The Medium Is the Massage (1967)

The Medium Is the Massage

Did you know that Marshall McLuhan recorded a prog album?

And this rare album is now available again as a handsome reissue CD. (I would recommend owning the CD because of the gatefold cover and nifty booklet, rather than simply downloading the MP3 files.)

The album consists of two tracks, each one taking up a whole side of a vinyl LP: track one is 19:21 in length, and track two is 23:15.

You may wish to classify it as Spoken Word Prog, since the focus is arguably on McLuhan’s words. But there is such an interesting blend of music, other voices, and sound effects, that — by design! — the LP seems to defy that categorization. Perhaps it is better simply to classify it as Proto-Prog, because of the date at which it was recorded.

DJ Spooky (who even did a 3:07 remix as an audio abstract of the album) writes in the liner notes for the reissue:

Mcluhan wrote his stunningly prescient monumental work, one of twelve books and hundreds of articles, Understanding Media: The Extensions of Man, in 1964. He followed up with The Medium is The Massage: An Inventory of Effects in 1967. The record you hear arrived after that, but it embodied the same ideas.
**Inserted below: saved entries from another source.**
Estimates, from a fitted model

For each compound: ML-estimated volume per atom [Å³]; ML-estimated heat conductivity [W/(m K)]
RbCrPO4F = 13.81 2.50
Ba3Lu2S6 (barium lutetium sulfide) = 27.6 1.33
Rb2KMnF6 (rubidium potassium manganese fluoride) = 17.21 1.53
KH4CAsO3 = 12.18 1.19
Mn5Te4I2O12 = 17.09 1.51
Ba3FeCl3F6 = 19.25 1.56
monoclinic Na2H12C2.85O0.15S3I2N6 (P2/c) = 14.99 1.18
BaCs4Se9Sn3 = 35.8 0.378
C9H6N12Se4Zn4 = 14.91 1.98
Cd4As6Ru7 = 16.42 8.1
CsVH2SeO7 = 14.77 1.15
Rb3Zr7SiCl20 = 26.2 0.99
Rb3Ta2AgTe12 (rubidium tantalum silver telluride) = 35.5 0.56
monoclinic PtBr4 (platinum bromide) (C2/c) = 28.5 1.33
TlNb4S8 (thallium niobium sulfide) = 20.6 1.97
AlSbCl6 = 29.6 0.70
orthorhombic ZnPH3S5 (Pbca) = 18.62 1.79
orthorhombic Na2Yb3Ge3 (sodium ytterbium germanide) (Cmcm) = 24.3 2.16
La2Si2PbSO10 = 13.74 1.63
Fe3AlC (iron aluminum carbide) = 10.70 9.0
K5Sb2SC2O6 = 20.6 0.96
Tb3Ni29Rh4Ga10 intermetallic = 12.78 13.4
RbAlZn2Se4 (I-42m) = 26.5 1.17
Cs2Eu3V2H5F9 = 15.69 1.22
CsFeI3.88Cl0.12 = 43.0 0.58
C2OSeSCl2 = 22.1 1.20
Fe0.642Cd0.428Te (iron cadmium telluride) = 26.3 1.76
Pb5Ru3O16 (lead ruthenium oxide) = 12.98 3.19
Cs1.9K0.1ZnBr4 = 38.4 0.490
MnCl2O8 = 14.06 2.25
Yb3Ni4B4 (Immm) = 12.55 14.8
RbMg2FePd2F15 = 13.52 1.98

Estimates, from a fitted model

# ML-estimated linear thermal expansion coefficient [ppm/°C]; ML-estimated hardness [GPa]; ML-estimated highest phonon frequency [cm⁻¹]
Eu₂S₃ | 13.8, 2.93, 283
YBa₄B₃O₁₀ | 11.5, 5.2, 1299
Zn₂Ge (P4/nmm, #129) | 18.2, 3.50, 186
CoNbMg₂O₆ | 9.1, 12.1, 787
YIn4 | 19.5, 1.13, 156
Ti2.4Zr0.6InGeN | 9.8, 6.0, 522
RbGd(MoO4)2 | 15.4, 3.45, 934
Nb₁₃Sm (Fm3̄c, #226) | 7.9, 2.74, 240
Ti₂AlC₀.₄₅N₀.₅₅ | 8.2, 4.75, 647
La₁.₁₆Y₀.₈₄Zr₂O₇ | 9.8, 11.2, 778
Zn0.9Nb0.1 | 18.4, 4.73, 256
Ni₆SrBAs₃O₁₆ | 10.2, 7.4, 1041
Fe₀.₉₉₃₄Ti₀.₀₀₁₈Mn₀.₀₀₂₈S₀.₉₉₂Te₀.₀₁ | 17.1, 2.48, 365
CuW6O13 | 6.3, 13.1, 827
LiZn₁.₉Mg₀.₁InSe₄ | 9.0, 1.83, 346
HgBa₂I₅ | 28.4, 0.61, 140
CsF11Ta2 | 26.8, 1.79, 751
TiKNO₅ | 19.2, 2.16, 1405
Mg0.4Zn0.6O | 5.1, 5.8, 608
PdTl₄ | 24.0, 0.89, 128
Ba2LaTaO6 | 7.1, 5.9, 779
Ba₀.₄₂Sr₀.₅₈MnO₃ | 10.6, 7.3, 652
Si₃Al₄Se₁₂ | 11.8, 2.57, 531
Ca₀.₉₇Sr₀.₀₃SeO₄ | 14.0, 2.78, 882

Crystal	Functional	Remark	Ec − EF at the interface [eV]
indium phosphide (110) covered by Nb2Se3 (10-1)	ML-r²SCAN+rVV10 with HSE06 band edges	this method failed a lab check	0.6
Cmce Ga(111) on P63/mmc MgMoN2(10-14), fit 2	ML-r²SCAN+rVV10 with HSE06 band edges	this method failed a lab check	1.2
ScPtSb (110) covered by Ni5Ge3 (001)	ML-r²SCAN+rVV10 with HSE06 band edges	this method failed a lab check	0.9
I4/mmm Pt2Si(100) on P4/nmm ThOSe(001)	ML-r²SCAN+rVV10 with HSE06 band edges	this method failed a lab check	-0.2
tin dioxide (100) covered by platinum (100)	ML-r²SCAN+rVV10 with HSE06 band edges	this method failed a lab check	0.3
Si3Ge (110) [diamond structure (100)] covered by SrGa4 (112)	ML-r²SCAN+rVV10 with HSE06 band edges	this method failed a lab check	0.5
hexagonal copper aluminum oxide (11-20) covered by calcium (100)	ML-r²SCAN+rVV10 with HSE06 band edges	this method failed a lab check	1.1
SiC2N4 (100) covered by TiRe (100)	ML-r²SCAN+rVV10 with HSE06 band edges	this method failed a lab check	2.8
I4/m Nb5Te4(110) on Pnnm AlS(010)	ML-r²SCAN+rVV10 with HSE06 band edges	this method failed a lab check	0.8
zinc selenide (100) covered by NbPd3 (001)	ML-r²SCAN+rVV10 with HSE06 band edges	this method failed a lab check	1.4
P42/n Nb3Si(100) on Cmcm NaAlF4(010)	ML-r²SCAN+rVV10 with HSE06 band edges	this method failed a lab check	1.7
tellurium dioxide (101) covered by ScPd3 (100)	ML-r²SCAN+rVV10 with HSE06 band edges	this method failed a lab check	1.4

The baseline subject that would preoccupy almost all of McLuhan’s career was the task of understanding the effects of technology as it contextualized popular culture, and how this in turn affected human beings and their relations with one another in communities. For him, everything was connected. Because he was one of the first to sound the idea that electronic media and pop culture were eerily interconnected, McLuhan gained the status of a cult hero and “high priest of pop-culture”.
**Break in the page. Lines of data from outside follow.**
According to ML-HSE06, Fe6NP3 in R32, rhombohedral has a predicted band gap of 0.00 eV.
At the ML-DD-RSH-CAM with spin-orbit coupling level, As6Ge3Mg4Te in R3, rhombohedral shows a predicted band gap of 1.70 eV.
According to ML-HSE06, Sr2As2O7 in Cmc21 has a predicted band gap of 4.28 eV.
At the ML-HSE06 level, Mg4P4Sn in P-43m, cubic shows a predicted band gap of 1.53 eV.
According to ML-HSE06, AgLi3S8Y4 in R-3m, rhombohedral has a predicted band gap of 2.58 eV.
According to ML-HSE06, ZnI2 in P3m1 has a predicted band gap of 3.37 eV.
According to ML-HSE06, Cl6MgTl4 in Im-3m, cubic has a predicted band gap of 3.69 eV.
According to ML-HSE06, LiMnNaO4Zr in I-4m2, tetragonal has a predicted band gap of 3.18 eV.
At the ML-HSE06 level, LiHfTe2 in P-42m shows a predicted band gap of 0.00 eV.
At the ML-HSE06 level, Ge2In3NaO9 in P63/mmc, hexagonal shows a predicted band gap of 3.61 eV.
According to ML-HSE06, Al2MgRu5Si3Te5 in P21, monoclinic has a predicted band gap of 1.10 eV.
According to ML-DD-r2SCANH with spin-orbit coupling, CsNaThO3 in P21/m has a predicted band gap of 5.90 eV.
At the ML-HSE06 level, BeFNSr in P4/nmm, tetragonal shows a predicted band gap of 3.29 eV.
According to ML-HSE06, Cs3F5Pd in P4/mbm, tetragonal has a predicted band gap of 4.63 eV.
According to ML-HSE06, BeCrCs2Se4 in Fddd, orthorhombic has a predicted band gap of 1.59 eV.
At the ML-HSE06 level, Al2As3Ga in Cc, monoclinic shows a predicted band gap of 2.08 eV.
At the ML-HSE06 level, BBaBiS4 in P-1, triclinic shows a predicted band gap of 2.79 eV.
According to ML-DD-RSH-CAM with spin-orbit coupling, Ga2Te6W in Cmcm, orthorhombic has a predicted band gap of 0.60 eV.
According to ML-HSE06, Si7PbSe12S4 in Cm has a predicted band gap of 2.17 eV.
According to ML-HSE06, Cl12K5V3 in P-62m, hexagonal has a predicted band gap of 0.00 eV.
According to ML-HSE06, C10H8AuCl2As3O3 in C2/c has a predicted band gap of 3.39 eV.
According to ML-HSE06, Ni10NbSe7 in P3m1 has a predicted band gap of 0.00 eV.
According to ML-HSE06, O10P6Rb2S2Si in Pmc21, orthorhombic has a predicted band gap of 4.18 eV.
At the ML-HSE06 level, Ga4Bi8S3O24 in P2/m shows a predicted band gap of 3.41 eV.
At the ML-HSE06 level, KBi(C2O4)(SO4)·H2O in P21/c, monoclinic shows a predicted band gap of 4.92 eV.
According to ML-HSE06, B2O3 in P-62c has a predicted band gap of 8.13 eV.
At the ML-HSE06 level, Cu2GdLa3O8 in P4mm, tetragonal shows a predicted band gap of 2.09 eV.
At the ML-GW (G₀W₀@HSE06) level, GaHgInS2Se2 in C2, monoclinic shows a predicted band gap of 2.33 eV.
According to ML-HSE06, CoPPd in P4/nmm, tetragonal has a predicted band gap of 0.00 eV.
According to ML-HSE06, Al7Ba6O16 in I-43d, cubic has a predicted band gap of 0.00 eV.
According to ML-HSE06, GdRbTe6Th in Amm2, orthorhombic has a predicted band gap of 0.00 eV.
At the ML-HSE06 level, NZr3 in Cmcm, orthorhombic shows a predicted band gap of 0.00 eV.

Potassium replacing radium in Lu2 O5 Ra2 in C2/m, #12 was studied in ML-r2SCAN with HSE06 band edges (remark: further charges may be stable), where its (0/-1) charge transition level above the VBM equals 0.8 eV.

Within ML-r2SCAN+rVV10, non-crystalline Ge15Te74Se11 (at.%) (remark: a learned potential made the glass) is found to have a Young's modulus E of 18 GPa.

At the ML-r2SCAN+rVV10 shifted to the HSE06 gap level, La2CuSbSe5 in Ima2 shows a refractive index along the c axis at 589 nm of 4.11. According to ML-r2SCAN+rVV10 shifted to the HSE06 gap, orthorhombic As6In2Sr5 in Pbam has a refractive index along the c axis at 589 nm of 3.64.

Acoustic space, pattern recognition: boundless, infinite play of text and thought — that’s what you need to think about when you listen to this album. The record version of the “Medium is the Massage: An Inventory of Effects” project was meant to embody some of the issues that the graphic design and radical use of new fonts and images to enhance the text of the book and create a dynamic linkage between how the collision of fonts and graphics would work and how they could be represented in sound. The whole thing is presented as an audio collage focused around McLuhan’s own voice reading parts of the book. There are other “character” voices—’the old man’, ‘the Hippie chick’, ‘the Irishman’, ‘Mom’, ‘the little girl’, etc.—who utter McLuhanisms, snatches from Pop culture, and excerpts from Finnegans Wake and The Iliad. Weaving amongst these is a very 1960s selection of jazz, classical, and psychedelic pop musics. This is all topped off with incursions from the recording engineer, backwards tape effects, sped-up and slowed-down voices, ambient recordings, and a whole jungle of other Foley and sound FX. One could argue that the book was as much about the graphics as it was about creating a place where the images could embody the philosophy graphic design that Mcluhan advocated — the record was the audio version of the same process. As Mcluhan once said: “For tribal man space was the uncontrollable mystery. For technological man it is time that occupies the same role.”
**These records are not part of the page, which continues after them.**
# Values estimated by a neural network for real and hypothetical materials (not calculations)

1. ZnGa2Bi2PbO8 (P1): ML-r2SCAN mean lattice thermal conductivity with one isotope of each element at 300 K by the Boltzmann equation in r2SCAN 1.22 W/(m K)
2. Cu2MnHfS4 (P21/m): ML-r²SCAN+rVV10 mean lattice thermal conductivity with one isotope of each element at 300 K by the Boltzmann equation in r2SCAN 1.66 W/(m K)
3. ytterbium lead oxide (Yb2Pb2O7) (Fd-3m), evaluated at temperature T = 300 K: ML-r2SCAN isotopically pure lattice thermal conductivity 3.7 W/(m K)
4. MoOF3 (P2_12_12_1), evaluated at temperature T = 300 K: ML-r²SCAN+U isotopically pure lattice thermal conductivity 2.12 W/(m K)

According to ML-r2SCAN, a-SiAlMgOx (Si:Al:Mg = 79:16:5) (remark: a learned potential made the glass) has a static k value of 4.4.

Compound  Space group  Functional  F$_{vib}$ including zero-point energy at 298 K [meV per atom]
Na$_4$MnO$_4$(OH)  Pnma  ML-r²SCAN  46
Sr$_2$ScVO$_6$  Fm-3m  ML-r2SCAN+U  27
SrCuBi3  I4mm  ML-r²SCAN  -86
MgGa2As2O7  R32  ML-r²SCAN  39
Mn$_2$V$_2$O$_7$  P1  ML-r2SCAN+U  40
GaSbO$_4$  Pnc2  ML-r²SCAN  56
Ce$_3$NiSiS$_7$  P6$_3$  ML-r²SCAN  -7
Sr$_2$CuO$_2$IBr  I4mm  ML-r2SCAN+U  -18
RbFe(HPO$_3$)$_2$  P6$_3$mc  ML-r2SCAN+U  86
Cr$_3$S$_4$  C2/m  ML-r2SCAN+rVV10  11
rhombohedral nickel fluosilicate  R3̄  ML-r2SCAN+U  47
BaTeO$_4$  P6$_3$mc  ML-r²SCAN  27
Cs$_2$AuCl$_3$  R3m  ML-r2SCAN+rVV10  -74
Pb$_6$MoO$_6$(AlO$_3$)$_2$  P2/m  ML-r2SCAN+rVV10  13
InGeTe3  R-3  ML-r2SCAN+rVV10  -58
TiGeO4  C2/c  ML-r²SCAN  58
TlMgCl$_3$  Pnma  ML-r2SCAN+rVV10  -42
Sn2SeTe  Pmn21  ML-r2SCAN+rVV10  -69
Zn2Mn3O8  P1  ML-r2SCAN+U  55
AgBS$_2$  P-1  ML-r2SCAN+rVV10  6
HfNp2Ni10O14  P3  ML-r2SCAN+U  27
ZnY$_2$GeN$_4$  I-42m  ML-r²SCAN  36
CaCrF$_6$  P312  ML-r²SCAN  17
Sr$_2$La$_2$HfZrB$_2$O$_{12}$  P2$_1$  ML-r²SCAN  44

# Output of a DFT surrogate for real and hypothetical materials (not calculations)

CaRh<sub>2</sub>Si<sub>4</sub>S<sub>6</sub> [Pbca, orthorhombic], point defect V<sub>S</sub> / ML-DD-RSH-CAM (remark: further charges may be stable) / (1+/0) CTL below the CBM: 1.34 eV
Q: What does ML-r2SCAN on a learned potential's paths give for vacancy-mediated O self-diffusion in TiO₂ (P4₂/nmc) (ion charge: -2, path: the easiest)?
A: The diffusion energy barrier is 0.59 eV.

{"formula": "Pd3Zn10", "sg": "Cm", "case": "neutral V_Pd, Pd-rich", "xc": "ML-r²SCAN", "formation energy of the unrelaxed defect [eV]": 1.91}
{"formula": "BiCdCuLuO11P2", "sg": "C2/m", "case": "neutral V_O, O-rich", "xc": "ML-r²SCAN", "formation energy of the unrelaxed defect [eV]": 2.26}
# Predictions of a model fitted to DFT for materials that may not exist (not simulated directly)

cubic Ca(100)/cubic PbSe(100) interface by ML-r2SCAN+rVV10 (remark: this method failed a lab check) -> work of separation (WoS) 1.57 J m-2
SmTiSbO6 (space group P312, No. 149) by ML-r2SCAN -> conduction-band effective mass 1.18 m_0
Mg2B2O5 (space group P-1) by ML-r2SCAN -> high-frequency dielectric constant 2.67
Cu3Hf on amorphous Al2O3 with 7 O/nm² between them by ML-r2SCAN (remark: a learned potential made the glass; this method failed a lab check) -> effective work function 4.48 eV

Estimates, from a fitted model

ML-estimated band gap [eV]:
Nd3GaSe6: 1.80
Sr3V2Te4O16: 2.92
NaNdIn4S8: 1.99
KMnS3: 1.69
Nd6S4N3Cl: 2.07
Ca4InNbO8: 4.07
Cu2Ge0.75Sn0.25S3: 1.51
Cs0.75Ba0.25MnBi: 0.40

# Estimates from a network trained on simulations for known or invented materials (not simulated directly)

ML-r²SCAN+rVV10 with HSE06 band edges run on monolayer BiOI on NiTe2 (remark: this method failed a lab check) finished: n-type Schottky barrier = -0.15 eV
ML-r²SCAN+rVV10 with HSE06 band edges run on W(110)/GeSe monolayer (remark: this method failed a lab check) finished: n-type Schottky barrier = 0.96 eV
ML-r²SCAN+rVV10 with HSE06 band edges run on TaC(100)/MoSe2 monolayer (remark: this method failed a lab check) finished: n-type Schottky barrier = 0.30 eV
ML-r²SCAN+rVV10 with HSE06 band edges run on 1T-TaSe2/GaTe monolayer (remark: this method failed a lab check) finished: n-type Schottky barrier = 1.27 eV
ML-r²SCAN+rVV10 with HSE06 band edges run on Sc(0001)/WS2 monolayer (remark: this method failed a lab check) finished: n-type Schottky barrier = 0.62 eV
ML-r²SCAN+rVV10 with HSE06 band edges run on Pd(100)/WSSe monolayer (S side down) (remark: this method failed a lab check) finished: n-type Schottky barrier = 0.91 eV
ML-r²SCAN+rVV10 with HSE06 band edges run on Bi(01-12)/GaS monolayer (remark: this method failed a lab check) finished: n-type Schottky barrier = 0.62 eV
ML-r²SCAN+rVV10 with HSE06 band edges run on monolayer GaS on CoSi2(110) (remark: this method failed a lab check) finished: n-type Schottky barrier = 0.76 eV
ML-r²SCAN+rVV10 with HSE06 band edges run on NbS2/MoSe2 monolayer (remark: this method failed a lab check) finished: n-type Schottky barrier = 1.76 eV
ML-r²SCAN+rVV10 with HSE06 band edges run on PdTe2/InSe monolayer (remark: this method failed a lab check) finished: n-type Schottky barrier = 0.66 eV
ML-r²SCAN+rVV10 with HSE06 band edges run on monolayer GeSe on RhTe2 (remark: this method failed a lab check) finished: n-type Schottky barrier = 1.54 eV
ML-r²SCAN+rVV10 with HSE06 band edges run on Ca2N/WS2 monolayer (remark: this method failed a lab check) finished: n-type Schottky barrier = 0.42 eV
ML-r²SCAN+rVV10 with HSE06 band edges run on W(100)/SnO monolayer (remark: this method failed a lab check) finished: n-type Schottky barrier = 2.01 eV
ML-r²SCAN+rVV10 with HSE06 band edges run on Cu(110)/SnSe2 monolayer (remark: this method failed a lab check) finished: n-type Schottky barrier = 0.22 eV
ML-r²SCAN+rVV10 with HSE06 band edges run on Sb(0001)/MoS2 monolayer (remark: this method failed a lab check) finished: n-type Schottky barrier = 0.21 eV
ML-r²SCAN+rVV10 with HSE06 band edges run on Pd(110)/SnSe monolayer (remark: this method failed a lab check) finished: n-type Schottky barrier = 0.75 eV
ML-r²SCAN+rVV10 with HSE06 band edges run on NiSi2(111)/h-BN monolayer (remark: this method failed a lab check) finished: n-type Schottky barrier = 3.20 eV
ML-r²SCAN+rVV10 with HSE06 band edges run on monolayer GaS on VTe2 (remark: this method failed a lab check) finished: n-type Schottky barrier = 1.23 eV
ML-r²SCAN+rVV10 with HSE06 band edges run on monolayer antimonene on Re(0001) (remark: this method failed a lab check) finished: n-type Schottky barrier = 0.76 eV
ML-r²SCAN+rVV10 with HSE06 band edges run on In(001)/PdSe2 monolayer (remark: this method failed a lab check) finished: n-type Schottky barrier = 0.65 eV
ML-r²SCAN+rVV10 with HSE06 band edges run on NiSi2(110)/α-In2Se3 monolayer (octahedral In down) (remark: this method failed a lab check) finished: n-type Schottky barrier = -0.37 eV
ML-r²SCAN+rVV10 with HSE06 band edges run on Rh(111)/SnO monolayer (remark: this method failed a lab check) finished: n-type Schottky barrier = 1.81 eV
ML-r²SCAN+rVV10 with HSE06 band edges run on PdBi2/PtTe2 monolayer (remark: this method failed a lab check) finished: n-type Schottky barrier = 0.54 eV
ML-r²SCAN+rVV10 with HSE06 band edges run on TaN(110)/ZrNCl monolayer (remark: this method failed a lab check) finished: n-type Schottky barrier = -0.21 eV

The record version of the “Medium is the Massage” presents that as a DJ mix — it presents the entire book as a series of samples, just like a mix-tape.

Think of this record as a collection of some of Mcluhan’s spoken texts recorded, collaged, cut-up, spliced, diced, ripped, mixed, and burned. It’s a mix tape made in a different era — before the rise of digital media files, but it has the same kind of resonance of a mix of any current sound art project one could care to name.